**Exercise brief**.
Please return all of the data exactly as written.

++++ Given data ++++

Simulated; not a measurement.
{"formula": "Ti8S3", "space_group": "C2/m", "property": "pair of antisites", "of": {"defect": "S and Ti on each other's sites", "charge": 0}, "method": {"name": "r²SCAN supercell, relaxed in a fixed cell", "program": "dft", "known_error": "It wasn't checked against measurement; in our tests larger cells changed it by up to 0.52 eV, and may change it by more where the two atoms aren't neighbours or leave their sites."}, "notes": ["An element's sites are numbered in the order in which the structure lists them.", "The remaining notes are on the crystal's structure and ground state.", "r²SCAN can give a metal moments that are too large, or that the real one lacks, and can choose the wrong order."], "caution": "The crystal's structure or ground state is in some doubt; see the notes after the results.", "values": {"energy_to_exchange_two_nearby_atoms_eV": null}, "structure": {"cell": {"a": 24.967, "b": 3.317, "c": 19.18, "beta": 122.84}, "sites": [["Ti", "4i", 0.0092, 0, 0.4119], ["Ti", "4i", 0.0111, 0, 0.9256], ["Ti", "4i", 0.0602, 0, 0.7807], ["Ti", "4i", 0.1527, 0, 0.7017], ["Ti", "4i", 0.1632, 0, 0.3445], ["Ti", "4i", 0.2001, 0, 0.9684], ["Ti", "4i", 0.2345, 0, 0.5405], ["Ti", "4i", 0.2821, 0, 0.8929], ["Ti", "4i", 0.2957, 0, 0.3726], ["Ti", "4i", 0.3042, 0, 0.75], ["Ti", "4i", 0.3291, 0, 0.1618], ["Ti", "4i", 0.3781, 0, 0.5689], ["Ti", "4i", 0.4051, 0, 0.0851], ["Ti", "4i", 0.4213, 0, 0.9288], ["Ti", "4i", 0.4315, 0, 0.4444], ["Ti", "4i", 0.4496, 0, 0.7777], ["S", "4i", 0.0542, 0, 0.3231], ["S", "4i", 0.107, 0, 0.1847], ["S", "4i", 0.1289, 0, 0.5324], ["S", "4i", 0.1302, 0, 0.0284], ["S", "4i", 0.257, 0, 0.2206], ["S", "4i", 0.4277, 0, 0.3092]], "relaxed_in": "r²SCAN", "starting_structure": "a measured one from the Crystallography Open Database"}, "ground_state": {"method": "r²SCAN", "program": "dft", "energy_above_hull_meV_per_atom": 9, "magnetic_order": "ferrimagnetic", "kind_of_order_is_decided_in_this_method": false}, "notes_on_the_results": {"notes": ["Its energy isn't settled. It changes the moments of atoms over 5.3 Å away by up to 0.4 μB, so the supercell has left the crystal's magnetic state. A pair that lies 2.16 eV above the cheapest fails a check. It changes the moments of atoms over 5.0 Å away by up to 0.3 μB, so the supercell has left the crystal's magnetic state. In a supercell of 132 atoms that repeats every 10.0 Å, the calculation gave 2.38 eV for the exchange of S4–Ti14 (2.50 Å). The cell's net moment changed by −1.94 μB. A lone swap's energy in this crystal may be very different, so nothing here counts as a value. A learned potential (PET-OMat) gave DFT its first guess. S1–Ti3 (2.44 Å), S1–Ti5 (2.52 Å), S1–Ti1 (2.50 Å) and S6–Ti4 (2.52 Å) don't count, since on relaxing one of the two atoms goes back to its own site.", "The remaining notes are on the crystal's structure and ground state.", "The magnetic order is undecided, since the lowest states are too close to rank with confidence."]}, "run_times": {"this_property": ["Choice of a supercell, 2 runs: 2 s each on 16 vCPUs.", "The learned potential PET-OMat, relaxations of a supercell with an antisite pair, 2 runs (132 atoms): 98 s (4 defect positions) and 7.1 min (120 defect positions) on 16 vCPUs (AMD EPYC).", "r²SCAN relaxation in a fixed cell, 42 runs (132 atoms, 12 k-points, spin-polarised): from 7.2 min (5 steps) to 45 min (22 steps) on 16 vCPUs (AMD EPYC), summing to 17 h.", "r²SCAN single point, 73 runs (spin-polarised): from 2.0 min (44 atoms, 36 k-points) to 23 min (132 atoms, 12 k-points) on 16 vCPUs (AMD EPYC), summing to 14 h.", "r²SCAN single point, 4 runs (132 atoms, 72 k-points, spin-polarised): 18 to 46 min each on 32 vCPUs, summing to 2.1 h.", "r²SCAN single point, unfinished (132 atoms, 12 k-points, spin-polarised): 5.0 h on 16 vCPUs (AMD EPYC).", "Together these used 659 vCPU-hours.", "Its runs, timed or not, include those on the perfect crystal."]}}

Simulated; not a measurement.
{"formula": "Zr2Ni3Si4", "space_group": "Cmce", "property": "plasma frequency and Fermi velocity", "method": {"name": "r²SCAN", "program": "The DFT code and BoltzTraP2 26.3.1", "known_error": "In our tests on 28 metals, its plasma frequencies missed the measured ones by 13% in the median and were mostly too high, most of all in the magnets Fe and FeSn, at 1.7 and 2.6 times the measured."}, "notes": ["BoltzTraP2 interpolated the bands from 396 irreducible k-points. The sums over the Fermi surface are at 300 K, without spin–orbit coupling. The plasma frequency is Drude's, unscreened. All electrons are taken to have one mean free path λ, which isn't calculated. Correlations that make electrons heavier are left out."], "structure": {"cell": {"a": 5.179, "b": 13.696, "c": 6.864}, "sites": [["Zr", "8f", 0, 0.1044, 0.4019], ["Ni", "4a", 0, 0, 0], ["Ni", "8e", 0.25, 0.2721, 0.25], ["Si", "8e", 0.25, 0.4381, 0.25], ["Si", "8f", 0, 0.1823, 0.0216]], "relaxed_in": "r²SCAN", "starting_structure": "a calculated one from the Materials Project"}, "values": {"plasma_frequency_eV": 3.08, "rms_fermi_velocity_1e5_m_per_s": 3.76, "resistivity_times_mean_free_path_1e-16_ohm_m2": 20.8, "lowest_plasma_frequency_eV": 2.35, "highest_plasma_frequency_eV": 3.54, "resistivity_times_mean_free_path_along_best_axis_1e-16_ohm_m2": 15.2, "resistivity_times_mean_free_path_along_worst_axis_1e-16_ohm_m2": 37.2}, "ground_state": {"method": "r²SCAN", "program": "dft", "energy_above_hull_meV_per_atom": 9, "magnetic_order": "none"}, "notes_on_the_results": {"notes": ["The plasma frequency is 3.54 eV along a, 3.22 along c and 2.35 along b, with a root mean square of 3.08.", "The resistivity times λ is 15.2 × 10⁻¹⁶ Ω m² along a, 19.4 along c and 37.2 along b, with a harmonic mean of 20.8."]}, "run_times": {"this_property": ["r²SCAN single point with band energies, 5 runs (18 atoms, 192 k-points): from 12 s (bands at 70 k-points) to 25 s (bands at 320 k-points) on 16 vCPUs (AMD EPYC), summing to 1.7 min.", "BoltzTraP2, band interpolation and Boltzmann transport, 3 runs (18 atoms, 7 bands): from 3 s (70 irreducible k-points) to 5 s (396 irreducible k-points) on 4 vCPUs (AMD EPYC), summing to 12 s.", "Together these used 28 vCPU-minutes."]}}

++++

**Expected output**.
Simulated; not a measurement.
{"formula": "Ti8S3", "space_group": "C2/m", "property": "pair of antisites", "of": {"defect": "S and Ti on each other's sites", "charge": 0}, "method": {"name": "r²SCAN supercell, relaxed in a fixed cell", "program": "dft", "known_error": "It wasn't checked against measurement; in our tests larger cells changed it by up to 0.52 eV, and may change it by more where the two atoms aren't neighbours or leave their sites."}, "notes": ["An element's sites are numbered in the order in which the structure lists them.", "The remaining notes are on the crystal's structure and ground state.", "r²SCAN can give a metal moments that are too large, or that the real one lacks, and can choose the wrong order."], "caution": "The crystal's structure or ground state is in some doubt; see the notes after the results.", "values": {"energy_to_exchange_two_nearby_atoms_eV": null}, "structure": {"cell": {"a": 24.967, "b": 3.317, "c": 19.18, "beta": 122.84}, "sites": [["Ti", "4i", 0.0092, 0, 0.4119], ["Ti", "4i", 0.0111, 0, 0.9256], ["Ti", "4i", 0.0602, 0, 0.7807], ["Ti", "4i", 0.1527, 0, 0.7017], ["Ti", "4i", 0.1632, 0, 0.3445], ["Ti", "4i", 0.2001, 0, 0.9684], ["Ti", "4i", 0.2345, 0, 0.5405], ["Ti", "4i", 0.2821, 0, 0.8929], ["Ti", "4i", 0.2957, 0, 0.3726], ["Ti", "4i", 0.3042, 0, 0.75], ["Ti", "4i", 0.3291, 0, 0.1618], ["Ti", "4i", 0.3781, 0, 0.5689], ["Ti", "4i", 0.4051, 0, 0.0851], ["Ti", "4i", 0.4213, 0, 0.9288], ["Ti", "4i", 0.4315, 0, 0.4444], ["Ti", "4i", 0.4496, 0, 0.7777], ["S", "4i", 0.0542, 0, 0.3231], ["S", "4i", 0.107, 0, 0.1847], ["S", "4i", 0.1289, 0, 0.5324], ["S", "4i", 0.1302, 0, 0.0284], ["S", "4i", 0.257, 0, 0.2206], ["S", "4i", 0.4277, 0, 0.3092]], "relaxed_in": "r²SCAN", "starting_structure": "a measured one from the Crystallography Open Database"}, "ground_state": {"method": "r²SCAN", "program": "dft", "energy_above_hull_meV_per_atom": 9, "magnetic_order": "ferrimagnetic", "kind_of_order_is_decided_in_this_method": false}, "notes_on_the_results": {"notes": ["Its energy isn't settled. It changes the moments of atoms over 5.3 Å away by up to 0.4 μB, so the supercell has left the crystal's magnetic state. A pair that lies 2.16 eV above the cheapest fails a check. It changes the moments of atoms over 5.0 Å away by up to 0.3 μB, so the supercell has left the crystal's magnetic state. In a supercell of 132 atoms that repeats every 10.0 Å, the calculation gave 2.38 eV for the exchange of S4–Ti14 (2.50 Å). The cell's net moment changed by −1.94 μB. A lone swap's energy in this crystal may be very different, so nothing here counts as a value. A learned potential (PET-OMat) gave DFT its first guess. S1–Ti3 (2.44 Å), S1–Ti5 (2.52 Å), S1–Ti1 (2.50 Å) and S6–Ti4 (2.52 Å) don't count, since on relaxing one of the two atoms goes back to its own site.", "The remaining notes are on the crystal's structure and ground state.", "The magnetic order is undecided, since the lowest states are too close to rank with confidence."]}, "run_times": {"this_property": ["Choice of a supercell, 2 runs: 2 s each on 16 vCPUs.", "The learned potential PET-OMat, relaxations of a supercell with an antisite pair, 2 runs (132 atoms): 98 s (4 defect positions) and 7.1 min (120 defect positions) on 16 vCPUs (AMD EPYC).", "r²SCAN relaxation in a fixed cell, 42 runs (132 atoms, 12 k-points, spin-polarised): from 7.2 min (5 steps) to 45 min (22 steps) on 16 vCPUs (AMD EPYC), summing to 17 h.", "r²SCAN single point, 73 runs (spin-polarised): from 2.0 min (44 atoms, 36 k-points) to 23 min (132 atoms, 12 k-points) on 16 vCPUs (AMD EPYC), summing to 14 h.", "r²SCAN single point, 4 runs (132 atoms, 72 k-points, spin-polarised): 18 to 46 min each on 32 vCPUs, summing to 2.1 h.", "r²SCAN single point, unfinished (132 atoms, 12 k-points, spin-polarised): 5.0 h on 16 vCPUs (AMD EPYC).", "Together these used 659 vCPU-hours.", "Its runs, timed or not, include those on the perfect crystal."]}}

Simulated; not a measurement.
{"formula": "Zr2Ni3Si4", "space_group": "Cmce", "property": "plasma frequency and Fermi velocity", "method": {"name": "r²SCAN", "program": "The DFT code and BoltzTraP2 26.3.1", "known_error": "In our tests on 28 metals, its plasma frequencies missed the measured ones by 13% in the median and were mostly too high, most of all in the magnets Fe and FeSn, at 1.7 and 2.6 times the measured."}, "notes": ["BoltzTraP2 interpolated the bands from 396 irreducible k-points. The sums over the Fermi surface are at 300 K, without spin–orbit coupling. The plasma frequency is Drude's, unscreened. All electrons are taken to have one mean free path λ, which isn't calculated. Correlations that make electrons heavier are left out."], "structure": {"cell": {"a": 5.179, "b": 13.696, "c": 6.864}, "sites": [["Zr", "8f", 0, 0.1044, 0.4019], ["Ni", "4a", 0, 0, 0], ["Ni", "8e", 0.25, 0.2721, 0.25], ["Si", "8e", 0.25, 0.4381, 0.25], ["Si", "8f", 0, 0.1823, 0.0216]], "relaxed_in": "r²SCAN", "starting_structure": "a calculated one from the Materials Project"}, "values": {"plasma_frequency_eV": 3.08, "rms_fermi_velocity_1e5_m_per_s": 3.76, "resistivity_times_mean_free_path_1e-16_ohm_m2": 20.8, "lowest_plasma_frequency_eV": 2.35, "highest_plasma_frequency_eV": 3.54, "resistivity_times_mean_free_path_along_best_axis_1e-16_ohm_m2": 15.2, "resistivity_times_mean_free_path_along_worst_axis_1e-16_ohm_m2": 37.2}, "ground_state": {"method": "r²SCAN", "program": "dft", "energy_above_hull_meV_per_atom": 9, "magnetic_order": "none"}, "notes_on_the_results": {"notes": ["The plasma frequency is 3.54 eV along a, 3.22 along c and 2.35 along b, with a root mean square of 3.08.", "The resistivity times λ is 15.2 × 10⁻¹⁶ Ω m² along a, 19.4 along c and 37.2 along b, with a harmonic mean of 20.8."]}, "run_times": {"this_property": ["r²SCAN single point with band energies, 5 runs (18 atoms, 192 k-points): from 12 s (bands at 70 k-points) to 25 s (bands at 320 k-points) on 16 vCPUs (AMD EPYC), summing to 1.7 min.", "BoltzTraP2, band interpolation and Boltzmann transport, 3 runs (18 atoms, 7 bands): from 3 s (70 irreducible k-points) to 5 s (396 irreducible k-points) on 4 vCPUs (AMD EPYC), summing to 12 s.", "Together these used 28 vCPU-minutes."]}}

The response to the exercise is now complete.